■ Instructions for the task
In your reply, restate all of the records below word for word.

■ Data for this exercise
First-principles data

WBO4 in I41/amd (temperature: 300, grain: 20) was studied in r2SCAN+U (remark: without scattering by spins), where its largest eigenvalue of κ_lat (r2SCAN+U, phonon BTE, T = 300 K) equals 57.57 W/mK, its κ_l,avg (300 K, isotopically pure, BTE, r²SCAN+U) equals 46.15 W/mK, its κ_ph,a (300 K, r2SCAN+U BTE) equals 39.42 W/mK, its lattice thermal conductivity along the b axis at 300 K (BTE, r2SCAN+U) equals 39.42 W/mK and its lattice thermal conductivity along the c axis at 300 K (BTE, r2SCAN+U) equals 57.57 W/mK.
Within DFT (PBEsol), cubic Ti4As3 in I-43d is found to have a ρ_calc of 6.32 g/cm3, an energy above the convex hull of competing phases of 6 meV per atom and an electronic DOS g(E_F) of 0.82 per eV per atom.
hexagonal Ti2ScB6 in P6/mmm was studied in DFT (PBEsol), where its ρ(300 K) equals 6.2 μΩ cm.
rhombohedral BiPbTe4 in R-3m (temperature: 600, bands: hse06, carriers: holes, doping: 19) was studied in AMSET without the carriers' screening of phonons (r2SCAN's bands fitted to HSE06's, with spin-orbit coupling), where its hole mobility at 600 K (AMSET) equals 12 cm²/(V s), its μ_h (AMSET, 600 K, second-best axis) equals 17 cm²/(V s), its fraction of hole scattering due to polar phonons in the pure crystal at 600 K equals 84 %, its Fröhlich scattering rate for holes in the pristine material at 600 K equals 113.3 per ps, its μ_h (p = 10¹⁹ cm⁻³, 600 K, AMSET) equals 11 cm²/(V s) and its AMSET electrical conductivity at 600 K for a hole concentration of 10¹⁹ cm⁻³ equals 29 S/cm.
Within r2SCAN+U, Er2Mo2O7 in I41/a is found to have a bulk modulus K of 202 GPa.
hexagonal SnHfC6 in P63mc was studied in DFT (r2SCAN), where its bulk modulus K equals 28 GPa.
cubic Ge4NbN7 in F-43m was studied in DFT (r2SCAN), where its formation enthalpy equals -0.18 eV/atom.
AlMoO4 in C2/m was studied in an independent-particle absorption spectrum (r2SCAN, shifted to G0W0's gap), where its theoretical absorption onset relative to the band gap equals 0.18 eV, its birefringence at 589 nm equals 0.569 and its n at 589 nm equals 2.57.
cubic Pt2Hf (210) in Fm-3m was studied in DFT (r2SCAN) (remark: perhaps lowered by a distortion), where its E_surf equals 1.08 J m⁻².
monoclinic ordered Cs2Te1.5S1.5 in P21 was studied in r2SCAN+rVV10, where its ρ_calc equals 4.39 g/cm3, its energy above the convex hull of competing phases equals 17 meV per atom and its E_coh equals 2.98 eV/atom.
Within Boltzmann equation in r2SCAN, scheelite-type MoSrO4 in I41/a is found to have a fractional contribution of intermode tunnelling to κ_ph at T = 300 K from the phonon Boltzmann equation in r2SCAN of 7.44 %, a lattice thermal conductivity anisotropy ratio κ_max/κ_min at 300 K (BTE, r2SCAN) of 1.17, a 300 K lattice thermal conductivity (LTC) in the lowest-κ direction from r2SCAN Boltzmann transport calculations of 3.32 W/mK, an average frequency-normalised phonon linewidth at 300 K (Boltzmann transport, r2SCAN) of 2.12 % and a r2SCAN direction-averaged lattice thermal conductivity κ_L at 300 K of 3.7 W/mK. Experimentally, it has a thermal conductivity of 4.2 W/(m K) (in the basal plane, 300 K).
orthorhombic ordered GeSe0.5S0.5 in Pmc21 (temperature: 300) was studied in derived from AMSET without the carriers' screening of phonons (r2SCAN's bands fitted to HSE06's, with spin-orbit coupling), and from the phonons' Boltzmann equation (r2SCAN+rVV10), where its maximum n-type thermoelectric figure of merit at 900 K (κ_L scaled from 300 K) equals 1.33.
Within r2SCAN+rVV10, triclinic Re8Hg3Se16 in P-1 is found to have a bulk modulus K of 45 GPa.
monoclinic V2Ti3O11 in C2/c was studied in r2SCAN+U, where its magnetic moment equals 0.00 μ_B/atom.
Within r2SCAN+rVV10, rhombohedral CF7NO in R3m is found to have a mean atomic volume of 13.5 Å³ per atom.
Within DFT (r2SCAN), the (13-1) surface of NaAu3Hf2O6 in C2/m is found to have an E_surf of 0.86 J m⁻².
Within DFT (r2SCAN), tetragonal W8Pr4Si8C3 in P4/mmm (remark: 4f moments left out) is found to have a magnetic moment of 0.00 μ_B/atom.
Within DFT (r2SCAN), rhombohedral Mg4GeS5 in R-3m is found to have a formation enthalpy of -1.34 eV/atom.
Within DFT (r2SCAN), cubic VNb7C8 in Fm-3m is found to have a largest site-resolved magnetic moment of 0.99 μB, a net magnetization of 0.05 T, an abs((N_↑ − N_↓)/(N_↑ + N_↓)) at E_F of 1 % and an energy of the lowest non-ferromagnetic order relative to the ferromagnetic state of 37 meV per magnetic atom.
rhombohedral PbGe2Te4 in R-3m was studied in rev-vdW-DF2, where its magnetic moment equals 0.00 μ_B/atom.
Within derived from displacements and Berry phases for the dielectric response (r2SCAN), YTiRuO6 in C2/m is found to have an ω_min of the polar optical modes of 142 cm⁻¹.
Within r2SCAN+rVV10, hexagonal SnSb2Te4 in P63mc (temperature: 300) is found to have a phonon thermal conductivity κ_ph in the direction where it is highest, from the Boltzmann equation with r2SCAN at 300 K of 1.40 W/mK, a Tr(κ_L)/3 of the isotopically pure material at 300 K (BTE, r2SCAN functional) of 1.08 W/mK, a Γ_4ph/Γ_total of heat-carrying phonons at 300 K (r2SCAN, BTE) of 10.1 % and a thermal-conductivity-weighted median phonon mean free path at 300 K from r2SCAN BTE calculations of 9.1 nm.
Within DFT (r2SCAN), Cs5TlSc2(BO3)4 in P1 is found to have a G of 9 GPa and an elastic modulus (E) of 25 GPa.
orthorhombic CdTlAsSe3 in Pmn21 was studied in hybrid DFT (HSE06), where its theoretical band gap equals 1.85 eV.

■ Task answer
First-principles data

WBO4 in I41/amd (temperature: 300, grain: 20) was studied in r2SCAN+U (remark: without scattering by spins), where its largest eigenvalue of κ_lat (r2SCAN+U, phonon BTE, T = 300 K) equals 57.57 W/mK, its κ_l,avg (300 K, isotopically pure, BTE, r²SCAN+U) equals 46.15 W/mK, its κ_ph,a (300 K, r2SCAN+U BTE) equals 39.42 W/mK, its lattice thermal conductivity along the b axis at 300 K (BTE, r2SCAN+U) equals 39.42 W/mK and its lattice thermal conductivity along the c axis at 300 K (BTE, r2SCAN+U) equals 57.57 W/mK.
Within DFT (PBEsol), cubic Ti4As3 in I-43d is found to have a ρ_calc of 6.32 g/cm3, an energy above the convex hull of competing phases of 6 meV per atom and an electronic DOS g(E_F) of 0.82 per eV per atom.
hexagonal Ti2ScB6 in P6/mmm was studied in DFT (PBEsol), where its ρ(300 K) equals 6.2 μΩ cm.
rhombohedral BiPbTe4 in R-3m (temperature: 600, bands: hse06, carriers: holes, doping: 19) was studied in AMSET without the carriers' screening of phonons (r2SCAN's bands fitted to HSE06's, with spin-orbit coupling), where its hole mobility at 600 K (AMSET) equals 12 cm²/(V s), its μ_h (AMSET, 600 K, second-best axis) equals 17 cm²/(V s), its fraction of hole scattering due to polar phonons in the pure crystal at 600 K equals 84 %, its Fröhlich scattering rate for holes in the pristine material at 600 K equals 113.3 per ps, its μ_h (p = 10¹⁹ cm⁻³, 600 K, AMSET) equals 11 cm²/(V s) and its AMSET electrical conductivity at 600 K for a hole concentration of 10¹⁹ cm⁻³ equals 29 S/cm.
Within r2SCAN+U, Er2Mo2O7 in I41/a is found to have a bulk modulus K of 202 GPa.
hexagonal SnHfC6 in P63mc was studied in DFT (r2SCAN), where its bulk modulus K equals 28 GPa.
cubic Ge4NbN7 in F-43m was studied in DFT (r2SCAN), where its formation enthalpy equals -0.18 eV/atom.
AlMoO4 in C2/m was studied in an independent-particle absorption spectrum (r2SCAN, shifted to G0W0's gap), where its theoretical absorption onset relative to the band gap equals 0.18 eV, its birefringence at 589 nm equals 0.569 and its n at 589 nm equals 2.57.
cubic Pt2Hf (210) in Fm-3m was studied in DFT (r2SCAN) (remark: perhaps lowered by a distortion), where its E_surf equals 1.08 J m⁻².
monoclinic ordered Cs2Te1.5S1.5 in P21 was studied in r2SCAN+rVV10, where its ρ_calc equals 4.39 g/cm3, its energy above the convex hull of competing phases equals 17 meV per atom and its E_coh equals 2.98 eV/atom.
Within Boltzmann equation in r2SCAN, scheelite-type MoSrO4 in I41/a is found to have a fractional contribution of intermode tunnelling to κ_ph at T = 300 K from the phonon Boltzmann equation in r2SCAN of 7.44 %, a lattice thermal conductivity anisotropy ratio κ_max/κ_min at 300 K (BTE, r2SCAN) of 1.17, a 300 K lattice thermal conductivity (LTC) in the lowest-κ direction from r2SCAN Boltzmann transport calculations of 3.32 W/mK, an average frequency-normalised phonon linewidth at 300 K (Boltzmann transport, r2SCAN) of 2.12 % and a r2SCAN direction-averaged lattice thermal conductivity κ_L at 300 K of 3.7 W/mK. Experimentally, it has a thermal conductivity of 4.2 W/(m K) (in the basal plane, 300 K).
orthorhombic ordered GeSe0.5S0.5 in Pmc21 (temperature: 300) was studied in derived from AMSET without the carriers' screening of phonons (r2SCAN's bands fitted to HSE06's, with spin-orbit coupling), and from the phonons' Boltzmann equation (r2SCAN+rVV10), where its maximum n-type thermoelectric figure of merit at 900 K (κ_L scaled from 300 K) equals 1.33.
Within r2SCAN+rVV10, triclinic Re8Hg3Se16 in P-1 is found to have a bulk modulus K of 45 GPa.
monoclinic V2Ti3O11 in C2/c was studied in r2SCAN+U, where its magnetic moment equals 0.00 μ_B/atom.
Within r2SCAN+rVV10, rhombohedral CF7NO in R3m is found to have a mean atomic volume of 13.5 Å³ per atom.
Within DFT (r2SCAN), the (13-1) surface of NaAu3Hf2O6 in C2/m is found to have an E_surf of 0.86 J m⁻².
Within DFT (r2SCAN), tetragonal W8Pr4Si8C3 in P4/mmm (remark: 4f moments left out) is found to have a magnetic moment of 0.00 μ_B/atom.
Within DFT (r2SCAN), rhombohedral Mg4GeS5 in R-3m is found to have a formation enthalpy of -1.34 eV/atom.
Within DFT (r2SCAN), cubic VNb7C8 in Fm-3m is found to have a largest site-resolved magnetic moment of 0.99 μB, a net magnetization of 0.05 T, an abs((N_↑ − N_↓)/(N_↑ + N_↓)) at E_F of 1 % and an energy of the lowest non-ferromagnetic order relative to the ferromagnetic state of 37 meV per magnetic atom.
rhombohedral PbGe2Te4 in R-3m was studied in rev-vdW-DF2, where its magnetic moment equals 0.00 μ_B/atom.
Within derived from displacements and Berry phases for the dielectric response (r2SCAN), YTiRuO6 in C2/m is found to have an ω_min of the polar optical modes of 142 cm⁻¹.
Within r2SCAN+rVV10, hexagonal SnSb2Te4 in P63mc (temperature: 300) is found to have a phonon thermal conductivity κ_ph in the direction where it is highest, from the Boltzmann equation with r2SCAN at 300 K of 1.40 W/mK, a Tr(κ_L)/3 of the isotopically pure material at 300 K (BTE, r2SCAN functional) of 1.08 W/mK, a Γ_4ph/Γ_total of heat-carrying phonons at 300 K (r2SCAN, BTE) of 10.1 % and a thermal-conductivity-weighted median phonon mean free path at 300 K from r2SCAN BTE calculations of 9.1 nm.
Within DFT (r2SCAN), Cs5TlSc2(BO3)4 in P1 is found to have a G of 9 GPa and an elastic modulus (E) of 25 GPa.
orthorhombic CdTlAsSe3 in Pmn21 was studied in hybrid DFT (HSE06), where its theoretical band gap equals 1.85 eV.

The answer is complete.